One year out until the 2024 Paris Olympics begin and Staff Sgt. Brianna Pritchard is preparing to hopefully serve some serious moves on the dance floor next summer.
“I get to represent the United States as both an athlete and a soldier. Not sure how it gets any better than that,” she told 12News KPNX.
The Army National Guard member born and raised in Anchorage, Alaska, is on the first-ever U.S. national team for breaking, the competitive sport commonly known as break dancing, which is making its debut at the upcoming international sporting event. She will attempt to qualify for the Olympic Games this fall, according to Kristen Gowdy, a spokesperson from Team USA.
The highly anticipated Paris Games, scheduled for July 26 to August 11, offers athletes from around the world the chance to showcase their incredible talents — even with less familiar sports like breaking. But, excitement for the competition comes as debate over participation of Russian athletes at the Games heats up amid the ongoing war in Ukraine.
So what is breaking? How will it be scored? Let’s ‘break’ it down.
Breaking is a dance style, first featured at an Olympic event in 2018, characterized by a combination of athletic maneuvers including spins, flips and other complex body movements.
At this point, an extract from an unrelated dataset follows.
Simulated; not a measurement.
{"title": "On β-ZrF₄(100), AlCl(CH₃)₂ hands one CH₃ to one Zr atom, and leaves with one of the surface's halogen atoms", "sort": "barrier of a ligand exchange", "process": "A model of a step in thermal atomic layer etching. Materials and reagents are varied systematically, so this pair needn't be a known or workable etch.", "equation": "F* + AlCl(CH₃)₂ → CH₃* + AlFCl(CH₃)", "notation": "A star marks what is bound to the surface. Each gas is the one written molecule, though some would condense or form dimers, as those of Al and Ga do strongly.", "surface": "β-ZrF₄(100). The reacting atom is one of the top Zr atoms, chosen for its low coordination. It starts with 6 F as neighbours, of which 1 F is terminal. Only paths that hand the ligand to that atom were searched.", "series": [{"series": "On fluorides and fluorinated surfaces, AlCl(CH₃)₂ hands one CH₃ to a metal atom, and leaves with one of the surface's halogen atoms", "what_changes": "the surface", "here": "β-ZrF₄(100)"}, {"series": "On surfaces of ZrF₄, AlCl(CH₃)₂ hands one CH₃ to a metal atom, and leaves with one of the surface's halogen atoms", "what_changes": "the face or the site", "here": "β-ZrF₄(100)"}, {"series": "On β-ZrF₄(100), a reagent hands one CH₃ to one Zr atom, and leaves with one of the surface's halogen atoms", "what_changes": "the reagent", "here": "AlCl(CH₃)₂"}, {"series": "On β-ZrF₄(100), a compound of Al hands one CH₃ to one Zr atom, and leaves with one of the surface's halogen atoms", "what_changes": "the ligands that stay", "here": "AlCl(CH₃)₂"}, {"series": "On β-ZrF₄(100), AlCl(CH₃)₂ hands one CH₃ after another to one Zr atom", "what_changes": "the number that the atom has already", "here": 0}], "method": {"slab": "The slab was cut from the crystal, at r²SCAN+rVV10's lattice, as a stoichiometric and nonpolar one whose ending the learned potential PET-MAD chose. Both its sides were relaxed in r²SCAN+rVV10 before its lowest atoms were held. For this record DFT relaxed all but the 54 held atoms of the slab's 160 (Zr₃₂F₁₂₈), in a periodic cell of 12.59 by 12.59 Å at 75° (1.54 nm²) that is 30 Å high.", "dft": "Plane-wave PAW DFT, with a cutoff of 570 eV (around which the plane waves fade out), the Γ point alone, Gaussian smearing of 0.02 eV and a dipole correction. Each gas is one molecule in a box, at the same cutoff. Structures were converged on r²SCAN+rVV10's own forces, to 0.03 eV/Å unless a doubt says otherwise, by our optimiser, in which a learned potential only chooses the next point. Each energy is then a single point with a search for lower electronic states, magnetic ones included. The values in HSE06-D3(BJ), rev-vdW-DF2, RPBE and ωB97M-V are such single points on r²SCAN+rVV10's structures, and not those methods' own minima or saddles. RPBE has no dispersion term, so can put a state that dispersion binds, as it does a large adsorbed molecule, far too high.", "search": "Paths were searched with the potential PET-MAD (PET-MAD-S 1.6, learned from r²SCAN without spin), with D3(BJ) added. From 30 choices of reacting atoms it relaxed 268 poses with the bonds half made, tried to climb from 55 of them to saddles, and drove the bonds from 20 other starts, and found 39 paths, repeats included. The choices were of these sorts: Al goes to a terminal F of the same Zr atom; Al goes to a terminal F that isn't bonded to that Zr atom; Al goes to a bridging F of the same Zr atom; Al goes to a bridging F that isn't bonded to that Zr atom. 5 of the lowest paths were then tried in DFT. The record gives one that runs downhill from the gas if there is one, and otherwise the lowest, preferring those without side reactions. Each saddle has a negative curvature in DFT, and was followed down on both sides. A lower path, or another reaction altogether, may exist. Any barrier between the gas and the path's start wasn't searched for in DFT. Where a path's products lie above its saddle, it was ranked mostly by their energy in the potential.", "zero_point_terms": "They are harmonic, from the vibrations of 17 atoms at and around the reacting bonds, with all the others held.", "warnings": "The optimiser's points go through the program's interface for dynamics, which can warn of a trajectory's energy whenever the search jumps to an unrelated structure. A real change of electronic state at a given structure shows against its single point, and is then listed as a doubt."}, "known_errors": ["This sort missed our check against the temperatures at which chlorosilanes begin to exchange Cl for F on fluoride powders, which tests only an order. Over 14 cases, the path's highest point over the free reagent in r²SCAN+rVV10 put 16 of 22 like pairs (73%) in the measured order, where the mark was 75% and chance gives 50%. No other reagent or sort of surface was tested. Si(CH₃)₄, which doesn't react, lay above SiCl₄ on 5 of the 5 fluorides that have both values, where the mark was 5 of 6. No single step's measured barrier was found.", "A search with twice the effort and another seed led DFT to a highest saddle or a product over 0.1 eV lower in 8 of 28 repeated cases (by up to 1.19 eV), and to another sort of outcome in 3. On bare oxides alone, it found a lower one in 4 of 7. A finer k-mesh changed 14 cases' energies by 0.003 eV on average (0.4% of their mean size), and by at most 0.01.", "Molecules and crystals passed our check of the changes between like cases, against measured or tabulated enthalpies, which include the vibrations that these energies lack. r²SCAN+rVV10's mean errors, with their shares of the enthalpies' mean size, were 0.17 eV (5%) for 19 sublimations of halides, 0.10 eV (9%) for 13 gaseous dimers and adducts, 0.31 eV (33%) for 9 gas reactions that each exchange two to four F for Cl (half of it from InF₃ alone) and 0.33 eV (35%) for 4 reactions that form gaseous acetylacetonates. In the first two groups its values mostly lie above the enthalpies. On r²SCAN+rVV10's structures the four shares were 4, 8, 50 and 52% in HSE06-D3(BJ); 11, 10, 39 and 46% in rev-vdW-DF2; 43, 42, 41 and 53% in RPBE; 4, 5, 35 and 24% in ωB97M-V.", "Energies are electronic ones, extrapolated to no smearing, with no zero-point, thermal or entropy terms and no spin–orbit coupling. They hold for this slab and coverage, and the slab's size wasn't varied for this case.", "Bound states in which the gas has reacted weren't searched for, so a largest rise can be too low. In 20 of 246 exchanges DFT happened on a deeper bound state that raises it by 0.1 to 0.6 eV (5 to 56% of the higher value)."], "doubts": ["Some of these results are doubtful; see the notes after them."], "reacting_bonds": {"site_and_mechanism": "Al goes to a terminal F of the same Zr atom", "bonds_to_form": ["C163–Zr25", "Al161–F143"], "bonds_to_break": ["Al161–C163"], "bonds_free_to_break_or_stay": ["F143–Zr25"]}, "outcome": "One saddle was found on the path. The step's largest rise is from the adsorbed complex to the products apart.", "values": [{"quantity": "barrier", "definition": "The energy of the saddle less that of the adsorbed complex. The path itself starts 0.59 eV above the latter, and no barrier between those two was calculated.", "eV": {"r²SCAN+rVV10": 0.9, "HSE06-D3(BJ)": 0.93, "rev-vdW-DF2": 0.9, "RPBE": 0.87, "ωB97M-V": 0.89}, "agreement": "The slab's 4 methods with dispersion span 0.04 eV, or 4% of r²SCAN+rVV10's value.", "zero_point_term_to_add_eV": {"r²SCAN+rVV10": -0.02}}, {"quantity": "saddle's energy from the gas",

Other sports that have also recently premiered on the Olympic stage include sport climbing, skateboarding, surfing, BMX freestyle and 3x3 basketball.
The b-boys and b-girls, as the breaking competitors are known, will be judged on their performance using various criteria like originality, technique and execution.
The breaking events are currently slated to occur at La Concorde in Paris from August 9-10, 2024.
Pritchard — nicknamed “Snap 1″ — serves with the Arizona Army National Guard, 12News KPNX reported, though she also served with the Alaska Army National Guard, according to an Army release.
She has worked as a UH-60 Black Hawk helicopter mechanic and technical inspector, as the only female flight instructor in the Alaska National Guard and as an honor graduate for the flight instructor course, the release added.
In 2021, her Army National Guard unit was attached to the California Army National Guard’s 40th Combat Aviation Brigade and activated to deploy to the Middle East, according to the release.
“If you dedicate yourself with enough discipline, you can serve your country, be an outstanding soldier, and achieve your dreams,” she said in the release.
Military Times did not immediately hear back to requests for comment from Pritchard.